AdaptML: Production-Grade LoRA Fine-Tuning Platform on Cloud Run

A serverless platform for fine-tuning Large Language Models using LoRA/QLoRA on Google Cloud Run with GPU acceleration.

🚀 Features

Serverless GPU Training: Fine-tune Gemma models with Cloud Run Jobs + L4 GPUs
QLoRA Optimization: 4-bit quantization reduces memory usage by 75%
REST API: Easy-to-use API for job submission and monitoring
Automatic Scaling: Pay only for compute time, scale to zero when idle
Model Storage: Trained adapters saved to Cloud Storage

🏗️ Architecture

📊 Technical Specifications

Training Infrastructure:

GPU: NVIDIA L4 (24GB VRAM)
CPU: 8 vCPUs
Memory: 32GB RAM
Region: europe-west1

ML Stack:

Framework: PyTorch 2.1.2
Fine-tuning: PEFT (LoRA)

Task details: From the AdaptML page, list the four entries given under "Training Infrastructure:", each with its value.

Data under study:
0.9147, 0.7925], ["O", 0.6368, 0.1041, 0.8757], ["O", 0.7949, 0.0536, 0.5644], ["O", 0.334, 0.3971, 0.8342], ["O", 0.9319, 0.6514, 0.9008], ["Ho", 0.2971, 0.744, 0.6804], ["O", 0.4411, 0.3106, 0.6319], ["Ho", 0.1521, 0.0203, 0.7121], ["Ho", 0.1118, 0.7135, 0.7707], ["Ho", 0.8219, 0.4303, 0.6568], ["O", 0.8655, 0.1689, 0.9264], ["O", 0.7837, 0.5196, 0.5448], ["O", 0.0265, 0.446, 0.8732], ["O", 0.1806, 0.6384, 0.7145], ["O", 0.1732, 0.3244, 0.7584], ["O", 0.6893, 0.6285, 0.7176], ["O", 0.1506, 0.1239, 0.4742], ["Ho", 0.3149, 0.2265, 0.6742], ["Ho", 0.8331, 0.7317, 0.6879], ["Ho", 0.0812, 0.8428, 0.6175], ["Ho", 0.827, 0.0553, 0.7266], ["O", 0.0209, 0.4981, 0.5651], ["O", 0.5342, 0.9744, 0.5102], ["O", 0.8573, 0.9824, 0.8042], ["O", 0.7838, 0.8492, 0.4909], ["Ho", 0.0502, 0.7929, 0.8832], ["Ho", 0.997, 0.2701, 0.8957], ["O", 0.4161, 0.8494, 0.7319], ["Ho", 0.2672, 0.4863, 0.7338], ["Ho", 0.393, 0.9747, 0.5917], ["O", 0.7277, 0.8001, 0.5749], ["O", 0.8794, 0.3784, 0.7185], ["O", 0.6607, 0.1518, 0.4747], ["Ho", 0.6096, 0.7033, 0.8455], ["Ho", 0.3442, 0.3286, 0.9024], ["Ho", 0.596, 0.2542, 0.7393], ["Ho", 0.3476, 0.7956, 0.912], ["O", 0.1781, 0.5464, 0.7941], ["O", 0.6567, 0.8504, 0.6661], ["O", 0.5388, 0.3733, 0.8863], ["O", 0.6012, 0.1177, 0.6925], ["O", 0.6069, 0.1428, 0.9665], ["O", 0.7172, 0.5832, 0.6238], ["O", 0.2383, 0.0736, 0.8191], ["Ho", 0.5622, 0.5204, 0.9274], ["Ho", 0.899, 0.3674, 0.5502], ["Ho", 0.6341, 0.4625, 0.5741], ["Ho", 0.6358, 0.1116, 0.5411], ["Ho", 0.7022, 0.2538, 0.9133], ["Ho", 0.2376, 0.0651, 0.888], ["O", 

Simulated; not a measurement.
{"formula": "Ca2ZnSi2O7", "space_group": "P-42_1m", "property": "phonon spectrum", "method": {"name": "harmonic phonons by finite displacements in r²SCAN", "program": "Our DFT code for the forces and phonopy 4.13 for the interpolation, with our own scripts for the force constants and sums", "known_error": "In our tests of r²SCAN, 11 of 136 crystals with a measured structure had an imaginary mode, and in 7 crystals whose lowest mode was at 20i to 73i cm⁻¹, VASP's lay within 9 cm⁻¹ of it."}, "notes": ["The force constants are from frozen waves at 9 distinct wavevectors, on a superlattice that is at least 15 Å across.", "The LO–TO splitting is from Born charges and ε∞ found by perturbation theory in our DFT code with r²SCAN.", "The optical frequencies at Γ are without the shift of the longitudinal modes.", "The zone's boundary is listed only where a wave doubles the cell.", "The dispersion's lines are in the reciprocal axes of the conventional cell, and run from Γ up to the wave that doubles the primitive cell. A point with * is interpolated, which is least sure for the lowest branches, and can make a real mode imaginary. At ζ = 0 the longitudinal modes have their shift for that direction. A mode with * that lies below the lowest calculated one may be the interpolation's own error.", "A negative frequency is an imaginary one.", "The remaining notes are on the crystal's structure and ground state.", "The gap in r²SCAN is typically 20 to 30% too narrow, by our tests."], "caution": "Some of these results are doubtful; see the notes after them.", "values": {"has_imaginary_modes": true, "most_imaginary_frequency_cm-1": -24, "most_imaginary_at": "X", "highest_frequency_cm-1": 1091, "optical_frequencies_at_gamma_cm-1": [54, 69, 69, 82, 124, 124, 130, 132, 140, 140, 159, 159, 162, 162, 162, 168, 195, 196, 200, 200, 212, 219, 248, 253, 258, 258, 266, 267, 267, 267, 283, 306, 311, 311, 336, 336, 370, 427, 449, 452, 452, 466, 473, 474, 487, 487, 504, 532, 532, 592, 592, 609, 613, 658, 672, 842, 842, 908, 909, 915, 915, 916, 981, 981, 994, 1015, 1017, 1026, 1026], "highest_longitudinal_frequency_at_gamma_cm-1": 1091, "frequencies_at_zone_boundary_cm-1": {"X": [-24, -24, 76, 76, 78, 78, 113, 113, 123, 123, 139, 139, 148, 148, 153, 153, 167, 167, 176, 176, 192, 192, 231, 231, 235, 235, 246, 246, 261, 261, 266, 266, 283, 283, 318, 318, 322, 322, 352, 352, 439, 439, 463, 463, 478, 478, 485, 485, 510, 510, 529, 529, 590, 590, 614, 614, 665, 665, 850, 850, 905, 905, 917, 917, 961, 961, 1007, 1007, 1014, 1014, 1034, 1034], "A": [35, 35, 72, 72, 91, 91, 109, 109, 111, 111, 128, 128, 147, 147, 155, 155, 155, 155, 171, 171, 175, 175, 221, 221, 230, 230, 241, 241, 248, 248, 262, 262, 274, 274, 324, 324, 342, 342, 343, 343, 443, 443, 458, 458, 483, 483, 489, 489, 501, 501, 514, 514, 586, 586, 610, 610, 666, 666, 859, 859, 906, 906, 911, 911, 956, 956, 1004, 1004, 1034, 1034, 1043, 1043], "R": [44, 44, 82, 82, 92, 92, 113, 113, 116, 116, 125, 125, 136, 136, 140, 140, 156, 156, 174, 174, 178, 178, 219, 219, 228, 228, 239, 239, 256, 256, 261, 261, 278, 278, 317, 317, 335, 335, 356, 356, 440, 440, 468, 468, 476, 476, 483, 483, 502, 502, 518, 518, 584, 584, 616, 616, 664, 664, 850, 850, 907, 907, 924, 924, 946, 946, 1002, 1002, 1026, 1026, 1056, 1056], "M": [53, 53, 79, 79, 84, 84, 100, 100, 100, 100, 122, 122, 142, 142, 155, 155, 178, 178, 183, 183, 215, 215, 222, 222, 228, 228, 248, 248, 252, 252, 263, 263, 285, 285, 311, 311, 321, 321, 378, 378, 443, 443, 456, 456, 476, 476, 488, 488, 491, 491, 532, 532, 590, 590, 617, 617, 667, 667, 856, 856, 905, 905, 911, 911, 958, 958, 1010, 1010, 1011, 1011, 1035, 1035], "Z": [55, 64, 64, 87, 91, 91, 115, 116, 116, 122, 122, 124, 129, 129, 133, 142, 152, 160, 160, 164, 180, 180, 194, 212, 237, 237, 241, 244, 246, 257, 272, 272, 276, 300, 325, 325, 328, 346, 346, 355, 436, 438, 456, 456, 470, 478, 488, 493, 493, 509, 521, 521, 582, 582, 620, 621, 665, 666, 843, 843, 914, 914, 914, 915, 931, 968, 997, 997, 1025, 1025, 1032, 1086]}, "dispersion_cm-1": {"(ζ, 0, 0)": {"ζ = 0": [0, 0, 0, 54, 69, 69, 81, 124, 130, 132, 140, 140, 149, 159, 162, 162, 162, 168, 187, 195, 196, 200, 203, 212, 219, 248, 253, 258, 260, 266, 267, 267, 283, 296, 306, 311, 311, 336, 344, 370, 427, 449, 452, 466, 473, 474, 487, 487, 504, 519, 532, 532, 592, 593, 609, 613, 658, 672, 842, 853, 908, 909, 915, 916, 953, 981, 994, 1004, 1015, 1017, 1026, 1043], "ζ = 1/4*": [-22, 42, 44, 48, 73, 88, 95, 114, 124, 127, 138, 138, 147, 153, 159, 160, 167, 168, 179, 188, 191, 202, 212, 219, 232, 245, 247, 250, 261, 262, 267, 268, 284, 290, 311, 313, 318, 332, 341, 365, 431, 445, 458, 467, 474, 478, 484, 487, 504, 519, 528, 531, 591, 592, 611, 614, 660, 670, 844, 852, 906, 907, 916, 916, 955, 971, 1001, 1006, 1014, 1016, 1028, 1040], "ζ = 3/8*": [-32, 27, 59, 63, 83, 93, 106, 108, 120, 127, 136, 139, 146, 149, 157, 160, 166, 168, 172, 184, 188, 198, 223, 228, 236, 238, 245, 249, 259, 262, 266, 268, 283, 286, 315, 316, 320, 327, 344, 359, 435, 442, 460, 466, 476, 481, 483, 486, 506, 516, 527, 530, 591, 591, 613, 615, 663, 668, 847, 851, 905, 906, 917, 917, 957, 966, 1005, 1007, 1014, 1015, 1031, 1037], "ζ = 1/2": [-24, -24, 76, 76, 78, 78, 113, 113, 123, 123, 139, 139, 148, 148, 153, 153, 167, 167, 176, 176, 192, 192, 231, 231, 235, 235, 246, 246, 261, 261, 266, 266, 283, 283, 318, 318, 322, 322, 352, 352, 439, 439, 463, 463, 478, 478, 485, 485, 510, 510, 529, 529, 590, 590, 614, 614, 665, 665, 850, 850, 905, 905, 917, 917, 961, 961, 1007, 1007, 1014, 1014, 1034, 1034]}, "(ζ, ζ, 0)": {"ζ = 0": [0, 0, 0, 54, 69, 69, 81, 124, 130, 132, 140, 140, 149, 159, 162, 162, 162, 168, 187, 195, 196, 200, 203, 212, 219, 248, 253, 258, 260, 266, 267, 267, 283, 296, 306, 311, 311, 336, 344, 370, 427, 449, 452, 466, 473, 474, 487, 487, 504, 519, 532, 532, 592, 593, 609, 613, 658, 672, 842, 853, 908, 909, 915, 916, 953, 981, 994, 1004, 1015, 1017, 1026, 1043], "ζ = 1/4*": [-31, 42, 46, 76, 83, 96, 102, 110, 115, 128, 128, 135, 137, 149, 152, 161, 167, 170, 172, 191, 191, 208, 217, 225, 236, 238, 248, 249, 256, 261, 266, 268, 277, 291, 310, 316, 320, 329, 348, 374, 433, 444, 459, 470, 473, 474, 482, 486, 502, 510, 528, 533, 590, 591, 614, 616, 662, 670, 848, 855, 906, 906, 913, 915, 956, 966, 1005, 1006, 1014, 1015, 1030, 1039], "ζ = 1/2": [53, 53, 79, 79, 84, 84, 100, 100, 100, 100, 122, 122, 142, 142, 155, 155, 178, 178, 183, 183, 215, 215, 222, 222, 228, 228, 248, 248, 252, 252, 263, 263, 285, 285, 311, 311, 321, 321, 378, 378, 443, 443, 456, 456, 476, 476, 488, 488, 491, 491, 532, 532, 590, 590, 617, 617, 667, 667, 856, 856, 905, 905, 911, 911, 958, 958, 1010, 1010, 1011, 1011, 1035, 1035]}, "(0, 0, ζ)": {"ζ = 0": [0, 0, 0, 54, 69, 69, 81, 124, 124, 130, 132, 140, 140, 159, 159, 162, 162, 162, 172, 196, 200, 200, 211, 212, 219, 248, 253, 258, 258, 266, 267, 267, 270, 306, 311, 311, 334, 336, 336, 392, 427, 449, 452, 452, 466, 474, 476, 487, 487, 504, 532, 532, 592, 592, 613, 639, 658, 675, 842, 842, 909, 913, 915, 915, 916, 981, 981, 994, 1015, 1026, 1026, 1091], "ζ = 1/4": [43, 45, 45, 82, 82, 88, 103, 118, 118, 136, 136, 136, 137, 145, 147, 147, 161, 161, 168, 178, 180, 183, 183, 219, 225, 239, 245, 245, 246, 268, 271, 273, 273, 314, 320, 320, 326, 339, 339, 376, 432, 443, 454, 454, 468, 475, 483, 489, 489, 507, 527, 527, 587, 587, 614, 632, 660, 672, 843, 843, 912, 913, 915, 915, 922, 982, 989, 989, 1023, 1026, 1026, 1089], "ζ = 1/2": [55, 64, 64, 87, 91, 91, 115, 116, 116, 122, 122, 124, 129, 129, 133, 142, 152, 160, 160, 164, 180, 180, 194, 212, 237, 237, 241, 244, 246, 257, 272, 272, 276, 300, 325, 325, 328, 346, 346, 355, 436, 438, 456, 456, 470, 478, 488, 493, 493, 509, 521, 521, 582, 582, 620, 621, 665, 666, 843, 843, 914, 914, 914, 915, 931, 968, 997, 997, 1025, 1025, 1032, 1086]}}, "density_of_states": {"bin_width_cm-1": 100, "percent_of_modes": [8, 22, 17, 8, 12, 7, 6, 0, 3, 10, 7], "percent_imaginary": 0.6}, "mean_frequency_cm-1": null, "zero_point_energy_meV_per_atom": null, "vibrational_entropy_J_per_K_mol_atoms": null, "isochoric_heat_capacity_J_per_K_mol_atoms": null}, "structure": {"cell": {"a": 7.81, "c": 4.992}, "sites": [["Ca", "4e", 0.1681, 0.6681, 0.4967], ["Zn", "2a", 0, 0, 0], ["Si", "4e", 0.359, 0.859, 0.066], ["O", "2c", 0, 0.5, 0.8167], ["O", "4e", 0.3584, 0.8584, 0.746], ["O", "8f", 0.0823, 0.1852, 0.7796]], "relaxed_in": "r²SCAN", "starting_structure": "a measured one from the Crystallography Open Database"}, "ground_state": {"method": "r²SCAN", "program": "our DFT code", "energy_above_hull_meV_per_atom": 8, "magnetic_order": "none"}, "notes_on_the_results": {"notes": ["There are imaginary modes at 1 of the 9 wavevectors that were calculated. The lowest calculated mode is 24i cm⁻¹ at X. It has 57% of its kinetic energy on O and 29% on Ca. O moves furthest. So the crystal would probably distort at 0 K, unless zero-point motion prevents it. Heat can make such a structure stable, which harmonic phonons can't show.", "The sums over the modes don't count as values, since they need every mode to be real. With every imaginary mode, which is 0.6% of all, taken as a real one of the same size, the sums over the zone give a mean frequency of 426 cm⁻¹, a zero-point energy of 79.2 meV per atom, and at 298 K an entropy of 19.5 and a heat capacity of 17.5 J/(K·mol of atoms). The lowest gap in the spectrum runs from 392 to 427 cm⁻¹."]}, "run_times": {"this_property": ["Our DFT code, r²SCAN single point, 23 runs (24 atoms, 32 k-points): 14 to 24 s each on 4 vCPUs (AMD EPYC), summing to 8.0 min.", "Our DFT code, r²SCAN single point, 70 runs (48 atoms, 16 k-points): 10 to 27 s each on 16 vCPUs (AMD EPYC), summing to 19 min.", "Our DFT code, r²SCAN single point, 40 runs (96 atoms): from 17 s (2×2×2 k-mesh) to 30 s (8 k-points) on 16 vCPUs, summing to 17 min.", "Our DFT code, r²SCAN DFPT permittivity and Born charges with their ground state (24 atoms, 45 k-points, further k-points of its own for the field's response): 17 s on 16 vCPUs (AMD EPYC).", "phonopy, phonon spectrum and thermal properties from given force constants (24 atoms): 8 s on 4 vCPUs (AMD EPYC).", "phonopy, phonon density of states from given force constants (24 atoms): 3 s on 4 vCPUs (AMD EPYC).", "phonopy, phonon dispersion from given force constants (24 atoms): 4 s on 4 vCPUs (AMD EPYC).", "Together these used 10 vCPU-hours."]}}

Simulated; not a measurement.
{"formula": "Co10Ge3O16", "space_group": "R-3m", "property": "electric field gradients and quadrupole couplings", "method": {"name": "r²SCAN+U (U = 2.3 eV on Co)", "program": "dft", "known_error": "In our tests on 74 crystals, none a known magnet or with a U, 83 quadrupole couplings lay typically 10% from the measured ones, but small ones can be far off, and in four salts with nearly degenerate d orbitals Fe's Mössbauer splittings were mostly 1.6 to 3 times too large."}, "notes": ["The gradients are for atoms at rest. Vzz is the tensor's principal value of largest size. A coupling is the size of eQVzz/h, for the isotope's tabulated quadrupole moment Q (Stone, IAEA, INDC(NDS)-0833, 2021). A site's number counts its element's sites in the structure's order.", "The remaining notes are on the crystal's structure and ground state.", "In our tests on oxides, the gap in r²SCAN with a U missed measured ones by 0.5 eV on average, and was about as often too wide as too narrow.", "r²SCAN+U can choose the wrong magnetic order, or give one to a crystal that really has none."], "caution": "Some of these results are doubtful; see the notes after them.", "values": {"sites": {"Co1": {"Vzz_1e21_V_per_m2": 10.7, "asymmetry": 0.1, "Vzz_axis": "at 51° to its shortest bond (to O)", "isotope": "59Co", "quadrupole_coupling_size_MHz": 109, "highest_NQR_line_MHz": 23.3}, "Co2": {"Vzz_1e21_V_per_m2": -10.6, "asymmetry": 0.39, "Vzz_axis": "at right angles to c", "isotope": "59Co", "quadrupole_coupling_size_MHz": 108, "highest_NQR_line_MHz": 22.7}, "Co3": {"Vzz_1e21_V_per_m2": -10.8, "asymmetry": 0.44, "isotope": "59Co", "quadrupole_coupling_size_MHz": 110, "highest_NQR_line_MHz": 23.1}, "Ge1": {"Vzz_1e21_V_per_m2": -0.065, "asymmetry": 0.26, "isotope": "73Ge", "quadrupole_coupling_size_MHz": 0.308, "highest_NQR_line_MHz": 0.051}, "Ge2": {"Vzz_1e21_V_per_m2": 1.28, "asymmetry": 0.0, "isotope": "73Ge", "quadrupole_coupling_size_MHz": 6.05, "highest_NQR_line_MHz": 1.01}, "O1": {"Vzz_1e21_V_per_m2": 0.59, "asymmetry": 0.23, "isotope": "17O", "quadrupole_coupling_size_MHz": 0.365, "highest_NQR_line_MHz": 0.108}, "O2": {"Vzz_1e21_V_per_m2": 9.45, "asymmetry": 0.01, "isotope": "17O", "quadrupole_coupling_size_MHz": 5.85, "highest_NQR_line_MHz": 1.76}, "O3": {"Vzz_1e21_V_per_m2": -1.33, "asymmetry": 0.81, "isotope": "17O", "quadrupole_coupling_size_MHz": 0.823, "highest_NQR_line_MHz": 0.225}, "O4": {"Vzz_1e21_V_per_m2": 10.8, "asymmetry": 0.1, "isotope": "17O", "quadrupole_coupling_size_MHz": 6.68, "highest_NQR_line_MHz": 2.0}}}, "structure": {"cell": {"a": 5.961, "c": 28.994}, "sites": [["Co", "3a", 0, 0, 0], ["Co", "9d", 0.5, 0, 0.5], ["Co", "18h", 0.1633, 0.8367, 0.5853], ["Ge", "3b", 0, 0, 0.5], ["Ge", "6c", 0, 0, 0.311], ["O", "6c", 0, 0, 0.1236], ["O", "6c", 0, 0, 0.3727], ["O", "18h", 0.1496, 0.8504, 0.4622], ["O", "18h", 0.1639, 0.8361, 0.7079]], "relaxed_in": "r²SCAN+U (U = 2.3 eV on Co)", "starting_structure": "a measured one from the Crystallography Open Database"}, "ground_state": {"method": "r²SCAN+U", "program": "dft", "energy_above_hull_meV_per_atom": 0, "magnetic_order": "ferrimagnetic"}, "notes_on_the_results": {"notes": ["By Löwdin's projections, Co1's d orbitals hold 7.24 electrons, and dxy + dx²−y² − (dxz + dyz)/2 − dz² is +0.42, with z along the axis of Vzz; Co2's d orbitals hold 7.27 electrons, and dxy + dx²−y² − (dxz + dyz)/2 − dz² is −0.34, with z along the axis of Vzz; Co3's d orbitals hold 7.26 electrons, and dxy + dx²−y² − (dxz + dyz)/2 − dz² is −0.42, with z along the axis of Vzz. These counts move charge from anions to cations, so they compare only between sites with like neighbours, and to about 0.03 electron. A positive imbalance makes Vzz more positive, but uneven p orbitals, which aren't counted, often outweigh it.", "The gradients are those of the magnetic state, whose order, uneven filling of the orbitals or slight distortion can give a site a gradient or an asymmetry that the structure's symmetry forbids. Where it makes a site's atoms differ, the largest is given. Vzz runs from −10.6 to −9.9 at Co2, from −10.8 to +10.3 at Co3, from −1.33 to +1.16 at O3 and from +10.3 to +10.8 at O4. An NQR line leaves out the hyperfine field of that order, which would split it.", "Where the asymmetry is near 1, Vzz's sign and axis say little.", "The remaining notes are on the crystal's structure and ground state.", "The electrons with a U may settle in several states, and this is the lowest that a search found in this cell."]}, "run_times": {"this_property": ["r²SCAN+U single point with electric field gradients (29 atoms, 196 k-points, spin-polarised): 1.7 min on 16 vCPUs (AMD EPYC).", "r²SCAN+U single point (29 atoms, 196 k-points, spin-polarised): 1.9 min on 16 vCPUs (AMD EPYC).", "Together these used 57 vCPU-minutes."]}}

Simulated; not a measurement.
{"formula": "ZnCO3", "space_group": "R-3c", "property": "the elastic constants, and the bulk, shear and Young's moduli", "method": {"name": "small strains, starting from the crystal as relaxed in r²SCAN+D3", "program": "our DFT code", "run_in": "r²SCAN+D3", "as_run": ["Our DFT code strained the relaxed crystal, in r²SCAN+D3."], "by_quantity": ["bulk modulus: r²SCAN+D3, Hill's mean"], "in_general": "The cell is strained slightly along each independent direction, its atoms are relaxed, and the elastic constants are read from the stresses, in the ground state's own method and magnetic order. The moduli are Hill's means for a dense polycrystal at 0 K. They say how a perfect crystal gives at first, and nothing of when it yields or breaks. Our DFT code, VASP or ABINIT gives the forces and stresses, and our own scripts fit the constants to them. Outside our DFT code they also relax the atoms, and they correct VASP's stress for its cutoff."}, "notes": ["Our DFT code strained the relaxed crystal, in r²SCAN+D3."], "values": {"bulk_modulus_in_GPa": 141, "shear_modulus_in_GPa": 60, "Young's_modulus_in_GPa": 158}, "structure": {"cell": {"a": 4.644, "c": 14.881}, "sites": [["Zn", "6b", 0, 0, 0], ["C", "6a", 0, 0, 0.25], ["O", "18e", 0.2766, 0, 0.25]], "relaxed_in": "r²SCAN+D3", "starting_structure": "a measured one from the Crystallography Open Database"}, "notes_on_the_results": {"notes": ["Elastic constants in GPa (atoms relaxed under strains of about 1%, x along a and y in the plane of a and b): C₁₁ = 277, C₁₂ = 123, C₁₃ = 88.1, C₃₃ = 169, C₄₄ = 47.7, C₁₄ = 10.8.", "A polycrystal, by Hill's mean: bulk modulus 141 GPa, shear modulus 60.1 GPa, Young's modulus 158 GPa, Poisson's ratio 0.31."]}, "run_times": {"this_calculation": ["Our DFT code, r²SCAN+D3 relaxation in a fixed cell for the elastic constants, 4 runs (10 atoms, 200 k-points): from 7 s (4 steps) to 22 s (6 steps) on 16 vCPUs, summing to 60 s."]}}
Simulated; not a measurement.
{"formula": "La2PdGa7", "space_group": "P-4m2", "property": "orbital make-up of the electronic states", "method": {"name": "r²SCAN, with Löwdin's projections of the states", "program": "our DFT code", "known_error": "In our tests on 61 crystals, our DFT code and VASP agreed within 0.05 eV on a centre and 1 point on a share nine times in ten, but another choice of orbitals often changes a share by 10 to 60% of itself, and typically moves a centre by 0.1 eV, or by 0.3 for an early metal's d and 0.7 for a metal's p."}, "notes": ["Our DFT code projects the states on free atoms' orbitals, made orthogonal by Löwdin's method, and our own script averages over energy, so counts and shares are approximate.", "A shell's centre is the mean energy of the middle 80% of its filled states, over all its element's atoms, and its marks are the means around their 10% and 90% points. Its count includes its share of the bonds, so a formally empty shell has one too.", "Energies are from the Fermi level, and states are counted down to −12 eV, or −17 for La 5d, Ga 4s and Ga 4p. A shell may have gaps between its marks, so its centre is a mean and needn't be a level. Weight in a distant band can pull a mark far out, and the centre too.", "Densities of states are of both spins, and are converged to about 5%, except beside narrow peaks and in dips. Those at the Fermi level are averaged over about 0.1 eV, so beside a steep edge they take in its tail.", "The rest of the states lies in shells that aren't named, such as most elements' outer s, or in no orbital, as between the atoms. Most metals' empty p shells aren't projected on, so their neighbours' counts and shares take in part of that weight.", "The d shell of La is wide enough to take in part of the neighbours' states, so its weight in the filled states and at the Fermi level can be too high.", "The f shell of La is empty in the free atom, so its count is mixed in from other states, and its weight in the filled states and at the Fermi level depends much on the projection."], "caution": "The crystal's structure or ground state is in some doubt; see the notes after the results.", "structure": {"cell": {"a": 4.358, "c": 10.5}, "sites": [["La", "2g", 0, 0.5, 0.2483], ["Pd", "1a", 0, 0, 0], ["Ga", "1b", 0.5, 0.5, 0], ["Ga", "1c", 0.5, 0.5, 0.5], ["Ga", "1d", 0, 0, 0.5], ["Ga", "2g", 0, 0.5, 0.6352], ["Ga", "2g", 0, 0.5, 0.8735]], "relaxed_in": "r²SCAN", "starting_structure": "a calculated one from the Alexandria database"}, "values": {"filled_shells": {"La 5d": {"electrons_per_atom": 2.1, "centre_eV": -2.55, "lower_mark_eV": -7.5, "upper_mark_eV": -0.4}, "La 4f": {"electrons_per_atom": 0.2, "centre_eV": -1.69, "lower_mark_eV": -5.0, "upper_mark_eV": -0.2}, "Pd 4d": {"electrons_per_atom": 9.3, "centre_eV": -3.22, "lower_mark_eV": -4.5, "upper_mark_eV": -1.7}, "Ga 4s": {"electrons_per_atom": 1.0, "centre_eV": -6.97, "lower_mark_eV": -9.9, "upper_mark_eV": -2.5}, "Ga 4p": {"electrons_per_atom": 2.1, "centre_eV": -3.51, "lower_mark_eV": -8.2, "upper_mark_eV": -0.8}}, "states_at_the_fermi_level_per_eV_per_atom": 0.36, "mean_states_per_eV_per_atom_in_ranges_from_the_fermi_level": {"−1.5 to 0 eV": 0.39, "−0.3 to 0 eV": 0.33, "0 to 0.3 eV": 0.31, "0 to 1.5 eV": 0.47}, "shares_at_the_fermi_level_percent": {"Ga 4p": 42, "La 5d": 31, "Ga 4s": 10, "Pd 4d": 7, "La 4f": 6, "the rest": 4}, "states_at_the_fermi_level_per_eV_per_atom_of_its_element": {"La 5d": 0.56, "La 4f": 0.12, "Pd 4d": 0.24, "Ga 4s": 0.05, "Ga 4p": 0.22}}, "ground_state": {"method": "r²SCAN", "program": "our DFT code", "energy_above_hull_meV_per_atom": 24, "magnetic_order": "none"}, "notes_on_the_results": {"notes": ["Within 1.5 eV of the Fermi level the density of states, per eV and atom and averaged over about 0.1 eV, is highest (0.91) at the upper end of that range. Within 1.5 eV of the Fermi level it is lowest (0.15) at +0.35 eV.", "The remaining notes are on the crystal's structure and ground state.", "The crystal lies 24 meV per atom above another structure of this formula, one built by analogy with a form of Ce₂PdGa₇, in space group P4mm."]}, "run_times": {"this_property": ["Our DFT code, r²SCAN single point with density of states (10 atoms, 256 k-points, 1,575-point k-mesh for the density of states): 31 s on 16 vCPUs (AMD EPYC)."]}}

Solution:
GPU: NVIDIA L4 (24GB VRAM)
CPU: 8 vCPUs
Memory: 32GB RAM
Region: europe-west1